Was there something specific about the Rashba that he strove to emulate, or just his generally being a tzadik (good person)? If the latter, why did he strive to emulate the Rashba specifically? There had been many great rabbis over the years. And if the former, what was it about the Rashba that he strove to emulate, and why did he choose that trait specifically to strive to emulate?

  • 4
    This is (probably) not the source, but the Chazon Ish said about him that "R' Akiva Eiger could have been born in the Rashba'a generation, but Hashem had mercy on us and gave us R' Akiva Eiger in our generation." (Wikipedia)
    – Cauthon
    Mar 3, 2016 at 8:23
  • 2
    (Unsure if qualifies as an answer hence a comment) In Me’oran Shel Yisrael (vol. 1 220ff.) the author cites a number of passages from RAE extolling Rashba demonstrating his high regard for Rashba, specifically.
    – Oliver
    Sep 1, 2019 at 17:51
  • 3
    In Sefer Maggid Mesharim parshad Vayeshev the Rashba is called the chosen one of HaShem. וענין ער ואונן נעלם מאוד כמו שכתב הרשב"א בחיר ה'
    – sam
    Aug 13, 2020 at 3:13
  • 2
    The Rashba combined the mehalchim of the baalei tosfos and the Ramban. Rb Akiva Eiger sought to combine the mehalchim of the baalei halachah and the baalei ha'peshat.
    – The GRAPKE
    Feb 17, 2021 at 23:29
  • 2
    @TheGRAPKE if you have a source for that, that sounds like the answer - why don't you post it?
    – Rabbi Kaii
    Dec 1, 2022 at 20:11

1 Answer 1


I suggest that there was something specific about the Rashba, that Rabbi Akiva Eiger strove to emulate.

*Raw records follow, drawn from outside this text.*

Neural-network predictions for known or invented materials (not first-principles results)

AlS (space group R3m), point defect N_i
functional: an ML model of the study of a defect (r2SCAN+rVV10, against HSE06's band edges)
remark: further charges may be stable
E_f(defect) at EF = (EV + EC)/2 for the most favorable chemical potentials: 2.8 eV

Li8MgZn3Ge4S16 (space group I-42m), point defect Va_S, at the chemical potential limit most favorable to the defect
functional: ML-r2SCAN with HSE06 band edges
remark: further charges may be stable
ΔHf (EF = E_VBM + Eg/2): 1.5 eV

Approximate values from a learned model:

[ML-HSE06 hybrid DFT] K3In2Bi5Se5S5 (P21): estimated E_gap = 1.26 eV
[ML-GW (G₀W₀@r2SCAN)] CaSiW2O7 (P21): estimated E_gap = 1.48 eV
[ML-HSE06 hybrid DFT] BiSe3Tb (Pnma) (remark: 4f levels left out): estimated E_gap = 1.77 eV
[ML-HSE06 hybrid DFT] BeCl8HfLi2 (P4/nmm): estimated E_gap = 4.78 eV
[ML-GW (G₀W₀@r2SCAN)] Cu2SrGeS4 (I-42m): estimated E_gap = 1.79 eV
[ML-DD-r2SCANH with spin-orbit coupling] BiO6ScSr2 (P2_1/c): estimated E_gap = 4.59 eV
[ML-HSE06 hybrid DFT] Br7I6Ta3Te2 (C2/m): estimated E_gap = 1.65 eV
[ML-HSE06 hybrid DFT] Mg2O6PtTi (P2_1/c): estimated E_gap = 3.04 eV
[ML-HSE06 hybrid DFT] Ac2Cu3ErK3O9 (C2) (remark: 4f levels left out): estimated E_gap = 2.65 eV
[ML-HSE06 hybrid DFT] CsRbH12Br2N4 (C2/c): estimated E_gap = 5.33 eV
[ML-HSE06 hybrid DFT] Cs2SnTe3 (Cmce): estimated E_gap = 1.71 eV
[ML-HSE06 hybrid DFT] Gd3IrK3O8 (R-3m): estimated E_gap = 1.53 eV
[ML-HSE06 hybrid DFT] BaMg3CdS5 (P21/c): estimated E_gap = 3.39 eV
[ML-HSE06 hybrid DFT] KNdSe3Zn (Cmcm) (remark: 4f levels left out): estimated E_gap = 2.83 eV
[ML-HSE06 hybrid DFT] delta-Eu2O7Si2 (Pnma): estimated E_gap = 3.37 eV
[ML-HSE06 hybrid DFT] Ba2O2Se2Sn (I4/mmm): estimated E_gap = 0.97 eV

* BaSnO3/KTaO3 heterojunction on BaSnO3(001): an ML model of a dielectric-dependent hybrid+SOC (remark: this method failed a lab check) Ec(KTaO3) - Ec(BaSnO3) 0.81 eV
* Li2Pd (space group Cmcm), neutral Li vacancy, Li-rich: ML-r2SCAN ΔEf 1.04 eV
* CuAu2TaTe4 (space group I222), interstitial H: an ML model of the study of a defect (r2SCAN+rVV10, against HSE06's band edges) (remark: further charges may be stable) mid-gap defect formation energy in the most favourable chemical-potential limit 1.32 eV
* glassy Ni0.53B0.29Si0.18: ML-r2SCAN (remark: a learned potential made the glass; the modulus is about 15% above a fully relaxed glass's) Young modulus 167 GPa
* Na3Y2(BO3)3 (space group No. 38), O vacancy defect (Vac_{O}): ML-HSE06 (remark: further charges may be stable) charge-state transition level (+1/0) referenced to the VBM 3.69 eV
* Cu2GaRhO4 (space group No. 164): ML-r2SCAN+U heat of formation -1.23 eV atom⁻¹
* YbPdZrIn2 (space group No. 129): ML-r2SCAN plasma energy 2.96 eV
* VPt3 on diamond(111): ML-r2SCAN with HSE06 band edges (remark: this method failed a lab check) ΦBn 4.17 eV
* ScIr2 on InP(110): ML-r2SCAN specific interface energy γi 0.19 J m-2
* Tl2LiBO3 (space group C2), at 300 K: ML-r2SCAN phonon thermal conductivity of the isotopically pure crystal 0.74 W/mK
* W24N47H (space group P1): ML-r2SCAN estimated E_gap 0.27 eV
* Ti8V8Ni7PdS32 (space group No. 4): ML-r2SCAN valence-band hole effective mass 4.6 m₀
* Gd2CrHgTe4O19 (space group No. 119), neutral Te vacancy defect (Vac_{Te}), at the Te-rich extreme: ML-r2SCAN ΔEf 9.00 eV
* BeInAlTe4 (space group I-4), In on Be's site: ML-HSE06 (remark: further charges may be stable) charge-state transition level (+1/0) referenced to the VBM 1.81 eV
* BiSnVO6 (space group No. 163), Sn antisite on the vanadium site (Sn_{V}), in the growth limit that most favours this defect: ML-r2SCAN with HSE06 band edges (remark: further charges may be stable) ΔHf (EF = E_VBM + Eg/2) 0.71 eV
* Cs2Te2S (space group No. 4): ML-r2SCAN+rVV10 estimated E_gap 1.05 eV
* Cr3Se2S (space group No. 189): ML-r2SCAN, quasi-harmonic to first order mean linear thermal expansion coefficient at room temperature from r2SCAN 15.1 ×10⁻⁶ K⁻¹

The Rashba was one of the foremost scholars of his day, and one of the most prolific responders to Halachic queries. Rabbi Akiva Eiger, in his generation, had similar qualities.

The primary works of the Rashba, are his expositions on the Talmud, where he strived to elucidate the intricacies of the Talmudic discussions; and his Halachic responsa, where for the most part he responded to Halachic queries of a practical nature, basing his answers on his broad knowledge and understanding of the Talmud.

Rabbi Akiva Eiger's primary works follow the same pattern; expositions on the Talmud, and Halachic responsa based on the Talmud.